Usenet.

Tavis Ormandy

$Id: a07cf90837a3c4373b82d6724b97593810766af7 $

Intro

I wondered why there wasn’t better spam filtering in USENET clients. Sure, very few people still read USENET, but I like to use Gmane, a service that lets you read and post to mailing lists via NNTP.

I really think we never improved on Newsreaders as a way to do that.

My only complaint is that spam messages sometimes make it through, and there’s no good way to filter them. I think the problem is Newsreaders predate modern spam filtering, and all the major clients seem to be stuck using kill lists and score files.
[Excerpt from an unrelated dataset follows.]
Learned estimates of DFT results for materials that may not exist

With ML-r2SCAN, we obtain for barium orthosilicate (P21/c) (T = 300 K) a lattice thermal conductivity without isotope scattering of 1.20 W/m-K.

I credit “A Plan for Spam” for making email usable again in the early 2000s. If you had a public email address back then, you’ll know it was rough. When I read that essay, it really felt like the tide might be turning.

Maybe usenet clients never got that memo though?
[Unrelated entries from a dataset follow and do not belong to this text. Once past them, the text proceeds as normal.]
Approximate values from a learned model for materials that may not exist:

| Compound | Theory | Remark | Static dielectric constant |
|---|---|---|---|
| amorphous Sn62Si24Zn14 oxide | ML-r²SCAN | a learned potential made the glass | 11.7 |
| In$_{0.4}$Zn$_{0.39}$Sn$_{0.21}$O$_{1.41}$ glass | ML-r²SCAN | a learned potential made the glass | 15.2 |
| Sr$_{0.85}$La$_{0.15}$O$_{x}$N$_{y}$ glass (N/(N+O) = 0.05) | ML-r²SCAN | a learned potential made the glass | 15.8 |
| Si$_{0.57}$Ge$_{0.26}$B$_{0.17}$O$_{1.915}$ glass | ML-r²SCAN | a learned potential made the glass | 4.17 |
| S$_{25}$Sb$_{49}$Ti$_{26}$ glass | ML-r²SCAN | a learned potential made the glass | 30.6 |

Can’t we just plug in modern spam filters?

I’m an slrn user, it’s extensible with a powerful scripting language. Surely I can just plug a spam filter into it and get a cleaned up feed for free?

The answer is no. NNTP is not email, and the way filtering usually works is different. In general, clients ask the server for an NOV (News OVerview). This gives you a list of articles available to download, but not the articles themselves. You are really expected to do the filtering at this stage, and while you don’t have to, it makes newsreaders more efficient.
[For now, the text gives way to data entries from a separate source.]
Learned estimates of DFT results for real and hypothetical materials (not first-principles results).

trigonal Bi2Ni2Al5Ti2ZrHf (P3, no. 143) by ML-r2SCAN → Fermi-level density of states 0.411 per eV per atom
hexagonal Bi3Ga3Zr19C6N6 (P-6m2, no. 187) by ML-r2SCAN → R(450 nm) 47.1 %
tetragonal FeTi3TaO10 (iron titanium tantalum oxide) (P4_32_12, no. 96) by ML-r2SCAN+U → D_calc 5.17 g/cm^3
triclinic NiCr3F8 (nickel chromium fluoride) (P1, no. 1) by ML-r2SCAN+U and HSE06 → largest longitudinal component of the piezoelectric stress tensor in any direction 0.21 C/m2
Cu2PtW (R-3m) by ML-r2SCAN → R(650 nm) 63.9 %
monoclinic IrCoY2B2As2 (P2/m, no. 10) by ML-r2SCAN → Poisson ratio 0.273
SrP2N4 (Cc) by ML-r2SCAN → maximum phonon frequency 1258 cm-1
rhombohedral Ba6Sc2W3O18 (barium scandium tungsten oxide) (R-3m, no. 166) by ML-r2SCAN → Debye temperature θD from the average phonon frequency 601 K
tetragonal V-W-Ni compound VW2Ni9 (P4/mmm, no. 123) by ML-r2SCAN → interband imaginary permittivity ε″ at 1 eV 43.9
monoclinic ordered Rb1.5K0.5NpSe3 (C2/m, no. 12), (0 1 0) surface by ML-r2SCAN+rVV10 → predicted surface gap 0.72 eV
FrH2PO2 (Aea2) by ML-r2SCAN+SOC → valence-band spin-splitting energy 0.58 meV
Rh3Zr3PdSb2 (P-62m) by ML-r2SCAN → elastic stiffness constant C44 63.3 GPa
monoclinic Sr2TeO4 (P2_1/c, no. 14) by ML-r2SCAN+U → maximum phonon gap 160 cm-1
tetragonal TiPt12Ge3 (titanium platinum germanide) (P4/mmm, no. 123) by ML-r2SCAN → lowest plasmon energy ħω_pl 21.0 eV
rhombohedral Sr3Mn4SiIr3O21 (R-3, no. 148) by ML-r2SCAN+U → predicted minimum direct band gap 0.40 eV
orthorhombic BeSeO4 (Cmcm, no. 63), (1 1 0) surface by ML-r2SCAN+U → occupied surface-state level above the bulk VBM 0.89 eV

Unfortunately NOV is very limited, things like Subject, From, References, and so on. Will a naive bayesian spam filter still work if I can only give it those headers?

It’s worth a shot, so I tried it out. I wrote a s-lang script for slrn to plug in bogofilter. It took a while to figure out how, but I did get it working.

The answer is yes, after a few days training it, it did start to work! Over time, the confidence has increased and I usually don’t even bother checking anymore. Perhaps I have to correct one or two emails a week.

I’ve been able to read some very low SNR groups, and bogofilter usually correctly identifies the ones I dont want to read. You have to keep correcting it for it to stay accurate, but a single keybinding takes care of that.

Overall, I’m really pleased with it!